Weekly Home Help with items on caring for trees planted in the spring, California's new law that aims at carpet recycling, the Emergency Homeowners’ Loan Program and more.

When a tree is planted in the spring, there are high expectations that it will become an integral part of the landscape.


"How well and how soon that happens starts with the tree's first several seasons in its new location in the landscape," said Richard Hentschel, a University of Illinois Extension horticulture specialist. "A general rule for transplant recovery of a shade or ornamental tree is that it takes at least one year of recovery for every inch of trunk caliper.”


That can mean a two- or three-year recovery for a typical tree planted by a homeowner, and longer if you have a professionally planted tree of a larger trunk caliper.


"Homeowners will need to take care of that transplanted tree until the tree completely recovers and resumes a normal annual rate of growth," he said.


Examples of a normal rate of growth can be measured by the amount of annual growth compared with the growth rate the first year after transplanting, the leaf size returning to normal and a return of flowers, if it is a flowering tree. The tree will spend much of the energy produced by the leaves to re-grow and establish a root system for those first years.


"Providing plenty of water during those first years is very important," Hentschel said. "With a limited root system, watering is one of the most important things a homeowner can do.

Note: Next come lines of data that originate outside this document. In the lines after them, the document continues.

Computed values

Calculations on Cs2O7P2Sr [C2/c, #15] with r2SCAN+rVV10 yield a net magnetic moment μ of 0.0 μB per atom.

With DFT-PBEsol, we obtain for Ca2LaN2 [R-3m] a net magnetic moment μ of 0.0 μB per atom.

With DFT-r2SCAN, we obtain for AlNd3O6 [Cmc2_1, #36] (remark: 4f moments left out) a net magnetic moment μ of 0.0 μB per atom.

With DFT-r2SCAN, we obtain for CoFe5Ge6 [P2/m, #10] a net magnetic moment μ of 0.0 μB per atom.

Calculated properties

MgInGa3 [P21/c] was studied in r²SCAN, where its ΔH_f equals -0.02 eV/atom.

[HSE06+D3(BJ)] TaSn2PtSe8 (Pm), sheet, 1 layer: work function = 5.28 eV
[hybrid DFT (HSE06)] tetragonal TiCo2Al3 (P4/mmm), (110)-oriented surface, 4.0 Å film (remark: doubtful: it includes the strain energy of another functional's geometry): surface energy = 1.56 J/m²
[HSEsol] tetragonal Ni9Ge2As (P4/mmm), silicon incorporated on the germanium sublattice (Si_Ge), 1 in 8 (remark: doubtful: the average over energy may be far from the value at the Fermi level itself, and can even change the other way): density of states within about 0.4 eV of the Fermi level = 0.302 states/eV per atom
[DFT (r2SCAN)] tetragonal YNi2SiP (I4mm): lattice constant a = 3.885 Å, lattice constant c = 9.460 Å
[TM] PtSbAs (P21/c), (001) surface, 9.4 Å film: work function = 4.81 eV
[DFT-PBEsol] tetragonal Li4IrO4 (I4/m) (remark: not the ground state): shear modulus (Hill average) = 23.22 GPa, Young's modulus (Hill average) = 61.28 GPa, elastic constant C11 = 68.26 GPa, elastic constant C12 = 37.34 GPa, elastic constant C13 = 63.18 GPa, elastic constant C33 = 107.4 GPa
[DFT (r2SCAN)] orthorhombic Sc2ZrNiCu2Al3 (Amm2), neutral carbon interstitial (C_i), 36-atom cell, from the pure elements: formation energy = 0.10 eV
[DFT (r2SCAN)] orthorhombic IrNi5PtAg (I212121) (remark: doubtful): net magnetic moment = 0.62 μB per atom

| Compound | Symmetry | Case | Functional | Result | measured |
|---|---|---|---|---|---|
| Cu5Cr2O10 | No. 2 | - | r2SCAN+U | density 4.80 g/cm³; energy above competing phases 71 meV/atom | - |
| 1T-Nb2CS2 | P-3m1 | - | vdW-DF3-opt2 | density 5.49 g/cm³; energy above competing phases 11 meV/atom; states at Fermi level 0.27 per eV per atom | - |
| hexagonal molybdenum ditelluride | - | - | optB86b-vdW | density 7.67 g/cm³; energy above competing phases -78 meV/atom | density = 7.7 g/cm³ (hexagonal, 298 K) |
| CaGa2Te4 | No. 97 | - | r2SCAN+rVV10 | density 5.30 g/cm³; energy above competing phases 40 meV/atom; cohesive energy 3.40 eV/atom | - |
| L12 CrNi3 | - | - | DFT-r2SCAN | density 8.62 g/cm³; energy above competing phases 22 meV/atom; cohesive energy 4.34 eV/atom; states at Fermi level 1.03 per eV per atom | - |
| K3AsSe4 | No. 62 | - | DFT-r2SCAN | density 3.27 g/cm³; energy above competing phases -18 meV/atom; cohesive energy 2.92 eV/atom | - |
| Ho4Ni10Al21 | No. 12 | - | DFT-r2SCAN | density 5.71 g/cm³; energy above competing phases 7 meV/atom; states at Fermi level 0.29 per eV per atom | - |
| YPt4In4 | P42/nmc | - | DFT-r2SCAN | density 11.15 g/cm³; energy above competing phases 239 meV/atom; cohesive energy 4.62 eV/atom; states at Fermi level 0.39 per eV per atom | - |
| NiRhAl2 | No. 123 | - | DFT-r2SCAN | density 7.15 g/cm³; energy above competing phases 24 meV/atom; cohesive energy 5.22 eV/atom; states at Fermi level 0.39 per eV per atom | - |
| cubic perovskite KPaO3 | - | - | DFT-r2SCAN | density 6.39 g/cm³; energy above competing phases -63 meV/atom; cohesive energy 6.52 eV/atom | - |
| Pr4EuN5 | R-3m | - | r2SCAN+rVV10 | density 7.56 g/cm³; energy above competing phases 12 meV/atom; states at Fermi level 0.34 per eV per atom | - |
| Ac4Ir2NCl | No. 166 | NSP calculation | r2SCAN+D4 | density 10.16 g/cm³; states at Fermi level 0.696 per eV per atom | - |
| Ta2CrB2 | No. 127 | - | r2SCAN+rVV10 | density 12.89 g/cm³; energy above competing phases -25 meV/atom; cohesive energy 7.35 eV/atom; states at Fermi level 0.27 per eV per atom | - |
| NbZn15Sn16As24N8 | No. 1 | - | DFT-r2SCAN | density 5.80 g/cm³; energy above competing phases 149 meV/atom; cohesive energy 3.05 eV/atom; states at Fermi level 0.07 per eV per atom | - |
| LuNiP | No. 194 | - | DFT-r2SCAN | density 9.19 g/cm³; energy above competing phases -70 meV/atom; cohesive energy 5.40 eV/atom; states at Fermi level 0.39 per eV per atom | - |
| HgGa4Sb4Te | No. 82 | - | r2SCAN+rVV10 | density 6.11 g/cm³; cohesive energy 2.80 eV/atom | - |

"In the spring, when we are having cooler temperatures, the demand for water is reduced and there is usually adequate moisture in the soil from the spring rains. As the weather gets warmer, homeowners need to check the tree about once a week for water, and then only water when needed," Hentschel said.


-- University of Illinois Extension


Decorating Tip: Create a yoga studio or gym


Do you have an extra room in the house? Consider making it your personal yoga studio or gym to which you can retreat, relax and workout in your own space. Start with a soothing paint color like sage green. Also consider swapping out carpet for hardwood floors. Finally, move in workout equipment or yoga mats. Music, artwork and candles are additional features that can contribute to a soothing environment.


-- HGTV.com 


Home-Selling Tip: Checking windows and doors


Check all windows and doors in a house before listing it on the marketplace. If they do not open and close easily or quietly, WD-40 applied to the hinges may help. Polish all doorknobs, and make sure they are on securely and are working properly. If there are any cracked or broken windowpanes or doorframes, fix them before showing the house.


-- RealEstateABC.com


Going Green: California targets carpet recycling


A new law in California aims to keep carpet out of landfills by charging residents an extra nickel for every square yard of carpet they buy. The extra money will be collected by the Carpet America Recovery Effort –– founded in 2002 as a partnership between the carpet industry and government agencies to develop market-based solutions to carpet recycling –– which will then issue funding to carpet recyclers.


-- Earth911.com


Did You Know …


Those facing foreclosure in 27 states can apply to the Emergency Homeowners’ Loan Program, announced on July 5 by HUD, until July 27.


Garden Guide: Transplanting vegetable plants


The size of the plant determines how much soil it will need when it is time to transplant. A gallon container will grow about five leafy lettuce plants but only one plant of Swiss chard collards or kale. A gallon or two of soil is needed for most pepper transplants. Tomatoes require 3 to 5 gallons of soil per plant. Consider varieties like Jetstar, Celebrity or Super Bush.


-- University of Illinois Extension


New Product: AT&T offers iPhone insurance plan


AT&T announced an an Apple iPhone insurance plan provided by Asurion starting on July 17, which will cover any new iPhone purchase or upgrade for a $5 monthly fee per line. It will cover out-of-warranty phones that are lost, stolen or damaged, including accidental water damage. However, according to Consumer Reports, there is a $50 or $125 non-refundable deductible, depending on the model and the incident; only two claims can be filed within 12 consecutive months; and the replacements may be refurbished models.